API queries using Elasticsearch

This article provides an overview of the use of Elasticsearch as part of a query within an API call.

Introduction

At Cortex we use the world-leading Elasticsearch capability to facilitate queries within API calls. This article provides an overview of its capabilities and syntax. For more detail on the depth of Elasticsearch, please refer to the Elastic website - Elasticsearch Guide.

Important note

Using Elasticsearch with wildcards and the type of complex search structures discussed below can be extremely demanding of computational resources. Elasticsearch is primarily intended for use in powering more orthodox requests, such as the search of a website or for finding a specific text string within an article.

In this respect, it is significantly more efficient to use a search limited to a specific endpoint rather than requesting a search of everything.
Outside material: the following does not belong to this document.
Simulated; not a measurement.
{"formula": "Mg3Al2Se6", "space_group": "R3", "property": "band gap", "method": {"name": "HSE06, without phonons or spin–orbit coupling, but for the values that name the coupling", "program": "dft", "known_error": "In our tests on 150 semiconductors to which it gave 1 to 4 eV, HSE06 missed the measured gap by 0.3 eV on average, and was up to about 1 eV too narrow in ionic ones."}, "notes": ["HSE06's band edges were sought on its k-mesh, at points where the ground state's bands lie at or near their edges, and where its own levels pointed to a narrower gap. So a place that symmetry doesn't fix is usually taken from those bands, and is only rough.", "Coordinates of k are in the reciprocal axes of the conventional cell."], "values": {"band_gap_eV": 3.16, "gap_type": "indirect", "valence_top_at": "near k = (0.23, −0.11, 0.02)", "conduction_bottom_at": "Γ", "least_direct_gap_eV": 3.19, "least_direct_gap_at": "Γ", "band_gap_with_spin_orbit_eV": 3.13}, "structure": {"cell": {"a": 7.109, "c": 19.646}, "sites": [["Mg", "9b", 0.0048, 0.3133, 0], ["Al", "3a", 0, 0, 0.1686], ["Al", "3a", 0, 0, 0.5046], ["Se", "3a", 0, 0, 0.2907], ["Se", "3a", 0, 0, 0.6276], ["Se", "3a", 0, 0, 0.9449], ["Se", "9b", 0.0251, 0.3348, 0.1315]], "relaxed_in": "r²SCAN+rVV10", "starting_structure": "a calculated one, made by putting other elements into a structure from the Materials Project or the Crystallography Open Database and relaxing it with the learned potential PET-OMat"}, "ground_state": {"method": "r²SCAN+rVV10", "program": "dft", "energy_above_hull_meV_per_atom": 49, "band_gap_eV": 2.74, "magnetic_order": "none"}, "notes_on_the_results": {"notes": ["At their nearest, the two edges' k-points lie 0.21 Å⁻¹ apart.", "The gap with spin–orbit coupling is HSE06's, less the 0.03 eV that the coupling takes from the gap in r²SCAN on this structure."]}, "run_times": {"this_property": ["HSE06 single point with band energies (11 atoms, 50 k-points, bands at 3 k-points): 48 s on 16 vCPUs (AMD EPYC).", "r²SCAN single point, 2 runs (11 atoms): 13 s (50 k-points) and 27 s (162 k-points) on 4 vCPUs (AMD EPYC).", "r²SCAN single point with band energies, 3 runs (11 atoms, 50 k-points): from 18 s (bands at 15 k-points) to 25 s (bands at 32 k-points) on 4 vCPUs (AMD EPYC), summing to 65 s.", "r²SCAN+SOC single point with band energies (11 atoms, 50 k-points, with a search for the band edges over many further k-points): 45 s on 16 vCPUs (AMD EPYC).", "Together these used 32 vCPU-minutes.", "Of these, the runs added for a study of the band edges with spin–orbit coupling (methods run: r²SCAN, r²SCAN+SOC) used 19 vCPU-minutes.", "A calculation may also rest on runs that weren't added for it."]}}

For example, it is preferable to find articles on the basis of a category slug using the articles endpoint, like this:

GET 💻 https://article-cms.cortextech.io/v2/articles?clientId=DEMO&categorySlug=news

than it is to search for the category slug text using a generic search structure like this:

GET 💻 https://stage-article-cms.cortextech.io/v2/articles/search?clientId=DEMO&query=news

Using ElasticSearch

A query can be made against specified sort fields as part of an API call’s options, like this:

GET 💻 https://{environment-id}/v2/articles/search?clientId={clientId}&query={query_string}

In which

{environment-id} is the URL for stage (test) or production (live).

{clientId} is your client ID, assigned during onboarding.
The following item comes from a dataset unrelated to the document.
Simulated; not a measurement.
{"formula": "Sr5In", "space_group": "C2/m", "property": "plasma frequency and Fermi velocity", "method": {"name": "r²SCAN", "program": "The DFT code and BoltzTraP2 26.3.1", "known_error": "In our tests on 28 metals, its plasma frequencies missed the measured ones by 13% in the median and were mostly too high, most of all in the magnets Fe and FeSn, at 1.7 and 2.6 times the measured."}, "notes": ["BoltzTraP2 interpolated the bands from 314 irreducible k-points. The sums over the Fermi surface are at 300 K, without spin–orbit coupling. The plasma frequency is Drude's, unscreened. All electrons are taken to have one mean free path λ, which isn't calculated. Correlations that make electrons heavier are left out.", "These are the figures of the magnetic order that is given, and can change much with that order."], "caution": "The crystal's structure or ground state is in some doubt; see the notes after the results.", "values": {"plasma_frequency_eV": 1.98, "rms_fermi_velocity_1e5_m_per_s": 3.17, "resistivity_times_mean_free_path_1e-16_ohm_m2": 46.3, "lowest_plasma_frequency_eV": 1.21, "highest_plasma_frequency_eV": 2.75, "resistivity_times_mean_free_path_along_best_axis_1e-16_ohm_m2": 30.7, "resistivity_times_mean_free_path_along_worst_axis_1e-16_ohm_m2": 93.8}, "structure": {"cell": {"a": 14.528, "b": 4.253, "c": 10.267, "beta": 113.23}, "sites": [["Sr", "2a", 0, 0, 0], ["Sr", "4i", 0.3341, 0, 0.2201], ["Sr", "4i", 0.3684, 0, 0.6295], ["In", "2c", 0, 0, 0.5]], "relaxed_in": "r²SCAN", "starting_structure": "a calculated one from the Alexandria database"}, "ground_state": {"method": "r²SCAN", "program": "dft", "energy_above_hull_meV_per_atom": 44, "magnetic_order": "antiferromagnetic"}, "notes_on_the_results": {"notes": ["The plasma frequency is 2.75 eV along b, 1.66 along [10−1] and 1.21 at 20° from [101], with a root mean square of 1.98. On their own k-mesh, these sums have 0.73 states per eV and atom at the Fermi level.", "The resistivity times λ is 30.7 × 10⁻¹⁶ Ω m² along b, 46.4 at 7° from [10−1] and 93.8 at 14° from [101], with a harmonic mean of 46.3.", "The remaining notes are on the crystal's structure and ground state.", "Only some starts reach its moments, and DFT often gives such a metal moments that the real one lacks, so this one's may not be real."]}, "run_times": {"this_property": ["r²SCAN single point with band energies, 5 runs (12 atoms, 192 k-points, spin-polarised): from 63 s (bands at 43 k-points) to 2.0 min (bands at 320 k-points) on 16 vCPUs (AMD EPYC), summing to 7.5 min.", "BoltzTraP2, band interpolation and Boltzmann transport, 3 runs (12 atoms): from 3 s (16 bands, 43 irreducible k-points) to 5 s (18 bands, 314 irreducible k-points) on 4 vCPUs (AMD EPYC), summing to 12 s.", "Together these used 2.0 vCPU-hours."]}}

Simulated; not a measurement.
{"formula": "SrRuIrP2", "space_group": "I-4m2", "property": "Mössbauer parameters", "of": {"nucleus": "99Ru"}, "method": {"name": "r²SCAN", "program": "dft", "known_error": "In our tests its isomer shifts missed 11 measured ones by 0.06 mm/s on average, of a range of 1.9."}, "notes": ["The parameters are for atoms at rest. Velocities are for the γ ray of 89.4 keV. The coupling is eQVzz, for the excited level's tabulated quadrupole moment Q of +231 mb (Stone, IAEA, INDC(NDS)-0833, 2021).", "The isomer shift is against Ru metal, from the density at the nucleus by a straight line that is fitted to the measured shifts of 11 sites. Four of those are complex ions, which we calculated in salts of our own choice. We haven't compared this nucleus's calculated couplings with measured ones.", "Spin–orbit coupling is left out, which can move the gradients at and beside Ir. In our tests it moved some heavy elements' by next to nothing, and Bi's in Bi₂Se₃ by over half."], "structure": {"cell": {"a": 3.987, "c": 11.756}, "sites": [["Sr", "2a", 0, 0, 0], ["Ru", "2c", 0, 0.5, 0.25], ["Ir", "2d", 0, 0.5, 0.75], ["P", "4e", 0, 0, 0.3528]], "relaxed_in": "r²SCAN", "starting_structure": "a calculated one from the Alexandria database"}, "values": {"sites": {"Ru": {"isomer_shift_mm_per_s": -0.45, "quadrupole_coupling_mm_per_s": 0.09, "Vzz_1e21_V_per_m2": 1.14, "asymmetry": 0, "Vzz_axis": "along c"}}}, "ground_state": {"method": "r²SCAN", "program": "dft", "energy_above_hull_meV_per_atom": 17, "magnetic_order": "none"}, "notes_on_the_results": {"notes": ["By Löwdin's projections, Ru's d orbitals hold 7.51 electrons, and dxy + dx²−y² − (dxz + dyz)/2 − dz² is −0.29, with z along the axis of Vzz. These counts move charge from anions to cations, so they compare only between sites with like neighbours, and to about 0.03 electron. A positive imbalance makes Vzz more positive, but uneven p orbitals, which aren't counted, often outweigh it."]}, "run_times": {"this_property": ["r²SCAN single point with electric field gradients, 2 runs (5 atoms): 22 s (2,048 k-points) and 38 s (4,608 k-points) on 4 vCPUs (AMD EPYC).", "r²SCAN single point (5 atoms, 972 k-points): 18 s on 4 vCPUs (AMD EPYC).", "Together these used 5.2 vCPU-minutes."]}}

{query_string} is the text to search for in selecting articles to fetch.

For example, this call will return all of the articles that match to the client with ID “DEMO”, containing the search string: “Matchday”:

GET 💻 https://article-cms.cortextech.io/v2/articles/search?clientId=DEMO&query=Matchday

However, because the query={query_string} parameter uses Elasticsearch, there are a range of options that can be applied. Elasticsearch uses a syntax to parse and split the provided query string based on operators, such as AND or NOT. The query then analyses each section of the search independently before returning matching documents.

You can also create a complex search that includes wildcard characters, searches across multiple fields, and more. While versatile, the query is strict and returns an error if the query string includes any invalid syntax.
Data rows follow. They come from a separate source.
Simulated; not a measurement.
{"formula": "Ba2(CO3)F2", "space_group": "Pbcn", "property": "effective masses", "method": {"name": "r²SCAN without spin–orbit coupling or phonons, as the bare bands' conductivity masses, averaged over each edge's carriers at 300 K", "program": "The DFT code and BoltzTraP2 26.3.1", "known_error": "We have no test on bands as narrow as its holes', whose masses depend strongly on the functional, and whose real carriers often hop as small polarons, while in our tests the electrons' masses of 12 semiconductors were 8% off HSE06's."}, "notes": ["A carrier's mass is the harmonic mean over directions.", "The distance to the next band is the least at one k-point, among the states within 0.1 eV of the edge.", "The remaining notes are on the crystal's structure and ground state.", "The gap in r²SCAN is typically 20 to 30% too narrow, by our tests."], "structure": {"cell": {"a": 8.36, "b": 8.653, "c": 7.101}, "sites": [["Ba", "8d", 0.1874, 0.1613, 0.0359], ["C", "4c", 0, 0.5152, 0.25], ["O", "4c", 0, 0.6652, 0.25], ["O", "8d", 0.1283, 0.4412, 0.2067], ["F", "8d", 0.1186, 0.1185, 0.4063]], "relaxed_in": "r²SCAN", "starting_structure": "a guess, made by putting other elements into another crystal's structure, and relaxing or resizing it with learned potentials"}, "values": {"electron_mass_mₑ": 1.2, "electron_masses_by_direction_mₑ": {"along c": 0.67, "along b": 1.8, "along a": 2.5}, "electron_density_of_states_mass_mₑ": 1.2, "effective_density_of_conduction_states_at_300_K_per_cm3": 3.3e+19, "conduction_bottom_at": "Γ", "distance_to_the_next_conduction_band_eV": 0.12, "hole_mass_mₑ": 8.4, "hole_masses_by_direction_mₑ": {"along a": 6.1, "along b": 8.5, "along c": 13}, "hole_density_of_states_mass_mₑ": 8.9, "effective_density_of_valence_states_at_300_K_per_cm3": 6.7e+20, "valence_top_at": "Γ", "distance_to_the_next_valence_band_eV": 0.0}, "ground_state": {"method": "r²SCAN", "program": "dft", "energy_above_hull_meV_per_atom": 9, "magnetic_order": "none"}, "run_times": {"this_property": ["r²SCAN single point with band energies, 5 runs (32 atoms, 24 k-points): from 14 s (bands at 30 k-points) to 55 s (bands at 138 k-points) on 16 vCPUs (AMD EPYC), summing to 3.4 min.", "r²SCAN single point with band energies (32 atoms, 24 k-points, bands at 1 k-point): 20 s on 4 vCPUs (AMD EPYC).", "BoltzTraP2, band interpolation and Boltzmann transport (32 atoms, 9 bands, 343 irreducible k-points): 4 s on 4 vCPUs (Intel Xeon).", "Together these used 55 vCPU-minutes."]}}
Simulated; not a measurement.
{"formula": "KNa2P3O6N3H3·2H2O", "space_group": "P-1", "property": "band gap", "method": {"name": "HSE06, without phonons or spin–orbit coupling, but for the values that name the coupling", "program": "dft"}, "notes": ["Coordinates of k are in the reciprocal axes of the conventional cell."], "values": {"band_gap_eV": 6.67, "gap_type": "indirect", "valence_top_at": "zone-boundary point k = (0.5, 0.5, 0)", "conduction_bottom_at": "Γ", "least_direct_gap_eV": 6.72, "least_direct_gap_at": "Γ", "band_gap_with_spin_orbit_eV": 6.67}, "structure": {"cell": {"a": 7.904, "b": 7.984, "c": 8.479, "alpha": 76.31, "beta": 83.3, "gamma": 77.03}, "sites": [["K", "2i", 0.1199, 0.214, 0.4502], ["Na", "2i", 0.3508, 0.3477, 0.0055], ["Na", "2i", 0.4277, 0.4863, 0.3342], ["P", "2i", 0.0518, 0.6643, 0.151], ["P", "2i", 0.2493, 0.7904, 0.8449], ["P", "2i", 0.2883, 0.9111, 0.1398], ["O", "2i", 0.1399, 0.3226, 0.8024], ["O", "2i", 0.1781, 0.4961, 0.2089], ["O", "2i", 0.1968, 0.8813, 0.6748], ["O", "2i", 0.2605, 0.0892, 0.1794], ["O", "2i", 0.269, 0.5568, 0.5647], ["O", "2i", 0.4004, 0.6371, 0.8659], ["O", "2i", 0.4446, 0.7722, 0.1964], ["O", "2i", 0.4531, 0.1959, 0.5109], ["N", "2i", 0.0737, 0.7194, 0.9468], ["N", "2i", 0.1091, 0.8272, 0.2182], ["N", "2i", 0.2875, 0.9416, 0.9364], ["H", "2i", 0.0048, 0.927, 0.2264], ["H", "2i", 0.0416, 0.2149, 0.1026], ["H", "2i", 0.2218, 0.4769, 0.658], ["H", "2i", 0.2457, 0.6717, 0.5924], ["H", "2i", 0.2573, 0.0702, 0.8759], ["H", "2i", 0.4439, 0.8707, 0.5368], ["H", "2i", 0.4838, 0.1976, 0.6192]], "relaxed_in": "r²SCAN", "starting_structure": "a calculated one from the Materials Project"}, "ground_state": {"method": "r²SCAN", "program": "dft", "energy_above_hull_meV_per_atom": 62, "band_gap_eV": 5.63, "magnetic_order": "none"}, "notes_on_the_results": {"notes": ["Spin–orbit coupling doesn't change the gap in r²SCAN on this structure, and so is taken not to change HSE06's."], "on_the_method": {"known_error": "In our tests on 19 crystals other than halides to which it gave over 6 eV, HSE06 missed the measured gap, mostly an edge of absorption, by 0.65 eV on average, and was usually too narrow."}}, "run_times": {"this_property": ["HSE06 single point with band energies (48 atoms, 12 k-points, bands at 7 k-points): 35 s on 16 vCPUs (AMD EPYC).", "r²SCAN+SOC single point with band energies (48 atoms, 3×3×3 k-mesh, with a search for the band edges over many further k-points): 32 s on 16 vCPUs (AMD EPYC).", "Together these used 18 vCPU-minutes.", "Of these, the runs added for a study of the band edges with spin–orbit coupling (methods run: r²SCAN+SOC) used 8.5 vCPU-minutes.", "A calculation may also rest on runs that weren't added for it."]}}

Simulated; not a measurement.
{"formula": "La3AlSe6", "space_group": "Cmc2_1", "property": "band gap", "method": {"name": "HSE06, without phonons or spin–orbit coupling, but for the values that name the coupling", "program": "dft", "known_error": "In our tests on 150 semiconductors to which it gave 1 to 4 eV, HSE06 missed the measured gap by 0.3 eV on average, and was up to about 1 eV too narrow in ionic ones."}, "notes": ["Coordinates of k are in the reciprocal axes of the conventional cell."], "values": {"band_gap_eV": 2.6, "gap_type": "direct", "valence_top_at": "zone-boundary point k = (0, 1, 0)", "conduction_bottom_at": "zone-boundary point k = (0, 1, 0)", "least_direct_gap_eV": 2.6, "band_gap_with_spin_orbit_eV": 2.58}, "structure": {"cell": {"a": 11.627, "b": 14.387, "c": 6.975}, "sites": [["La", "4a", 0, 0.1023, 0], ["La", "8b", 0.1838, 0.3998, 0.0842], ["Al", "4a", 0, 0.3016, 0.6285], ["Se", "4a", 0, 0.2821, 0.2888], ["Se", "4a", 0, 0.4577, 0.7604], ["Se", "8b", 0.1613, 0.0272, 0.2925], ["Se", "8b", 0.163, 0.2379, 0.79]], "relaxed_in": "r²SCAN+rVV10", "starting_structure": "a calculated one from the Alexandria database"}, "ground_state": {"method": "r²SCAN+rVV10", "program": "dft", "energy_above_hull_meV_per_atom": 24, "band_gap_eV": 2.17, "magnetic_order": "none"}, "notes_on_the_results": {"notes": ["The gap with spin–orbit coupling is HSE06's, less the 0.02 eV that the coupling takes from the gap in r²SCAN on this structure."]}, "run_times": {"this_property": ["HSE06 single point (20 atoms, 16 k-points): 31 s on 32 vCPUs (AMD EPYC).", "r²SCAN single point, 2 runs (20 atoms): 20 s (16 k-points) and 43 s (64 k-points) on 4 vCPUs (AMD EPYC).", "r²SCAN single point with band energies, 2 runs (20 atoms, 16 k-points): 23 s (bands at 26 k-points) and 32 s (bands at 46 k-points) on 16 vCPUs (AMD EPYC).", "r²SCAN+SOC single point with band energies (20 atoms, 16 k-points, with a search for the band edges over many further k-points): 3.4 min on 16 vCPUs (AMD EPYC).", "Together these used 90 vCPU-minutes.", "Of these, the runs added for a study of the band edges with spin–orbit coupling (methods run: r²SCAN, r²SCAN+SOC) used 74 vCPU-minutes.", "A calculation may also rest on runs that weren't added for it."]}}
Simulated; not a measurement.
{"formula": "IrAl3", "space_group": "P6_3/mmc", "property": "Mössbauer parameters", "of": {"nucleus": "193Ir"}, "method": {"name": "r²SCAN", "program": "our DFT code", "known_error": "In our tests its isomer shifts missed 7 measured ones by 0.12 mm/s on average, of a range of 2.5, but none was in an alloy."}, "notes": ["The parameters are for atoms at rest. They are calculated with harder PAW data than usual. Velocities are for the γ ray of 73 keV. The splitting has the sign of eQVzz, for the ground level's tabulated quadrupole moment Q of +751 mb (Stone, IAEA, INDC(NDS)-0833, 2021).", "The isomer shift is against Ir metal, from the density at the nucleus by a straight line that is fitted to the measured shifts of 7 sites. So few sites make the known error itself unsure, and five of them are complex ions, which we calculated in salts of our own choice. We have compared this nucleus's splitting with measurement in only one oxide, where they agreed.", "Spin–orbit coupling is left out, which can move the gradients at and beside Ir. In our tests it moved some heavy elements' by next to nothing, and Bi's in Bi₂Se₃ by over half.", "In our repeats, our DFT code's and VASP's largest splittings of this nucleus differed by over a quarter in 8 of 34 crystals."], "values": {"sites": {"Ir": {"isomer_shift_mm_per_s": 0.58}}}, "structure": {"cell": {"a": 4.271, "c": 7.744}, "sites": [["Ir", "2c", "1/3", "2/3", 0.25], ["Al", "2b", 0, 0, 0.25], ["Al", "4f", "1/3", "2/3", 0.5798]], "relaxed_in": "r²SCAN", "starting_structure": "a calculated one from the Alexandria database"}, "ground_state": {"method": "r²SCAN", "program": "our DFT code", "energy_above_hull_meV_per_atom": 0, "magnetic_order": "none"}, "notes_on_the_results": {"notes": ["By Löwdin's projections, Ir's d orbitals hold 8.18 electrons, and dxy + dx²−y² − (dxz + dyz)/2 − dz² is +0.06, with z along the axis of Vzz. These counts move charge from anions to cations, so they compare only between sites with like neighbours, and to about 0.03 electron. A positive imbalance makes Vzz more positive, but uneven p orbitals, which aren't counted, often outweigh it.", "The remaining notes are on the crystal's structure and ground state.", "The crystal's relaxation began in space group Pnma with 16 atoms in the primitive cell, and ended within 0.03 Å of the higher symmetry of space group P6_3/mmc."]}, "run_times": {"this_property": ["Our DFT code, r²SCAN single point with electric field gradients (8 atoms, 3,971 k-points, 800 eV cutoff): 20 s on 16 vCPUs (AMD EPYC).", "Our DFT code, r²SCAN single point with electric field gradients (8 atoms, 2,025 k-points, 800 eV cutoff): 35 s on 4 vCPUs (AMD EPYC).", "Our DFT code, r²SCAN single point (8 atoms, 1,008 k-points): 10 s on 4 vCPUs (AMD EPYC).", "Together these used 8.3 vCPU-minutes."]}}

The query string is parsed into a series of terms and operators.

A term can be a single word, for example quick or brown, or a phrase, surrounded by double quotes, such as "quick brown fox" which searches for all the words in the phrase, in the same order.

Operators allow you to customize the search. The key options we use are as follows.

  • status:active returns results where the status field contains active
  • title:(quick OR brown) returns results where the title field contains a string, for example: quick or brown
  • author:"John Smith" returns results where the author field contains an exact phrase, in this case "john smith"
  • book.\*:(quick OR brown) returns results where any of the fields book.title, book.content or book.date contains a string, such as: quick or brown (note how we need to escape the wildcard character * - with a backslash):
  • _exists_:title returns results where the field title has any non-null value.

Wildcards

Wildcard searches can be run on individual terms, using ? to replace a single character, and * to replace zero or more characters. For example qu?ck bro*


Be aware that wildcard queries can use a large amount of memory and poorly structured queries will perform badly; for example, think how many terms need to be queried to match the query string `"a* b* c*"`.

Pure wildcards `\*` are rewritten to the `exists` query format for efficiency. As a consequence, the wildcard `"field:*"` would match documents with an empty value like the following: `{"field": ""}` ...and would **not** match if the field is missing or set with an explicit null value like the following: `{"field": null}`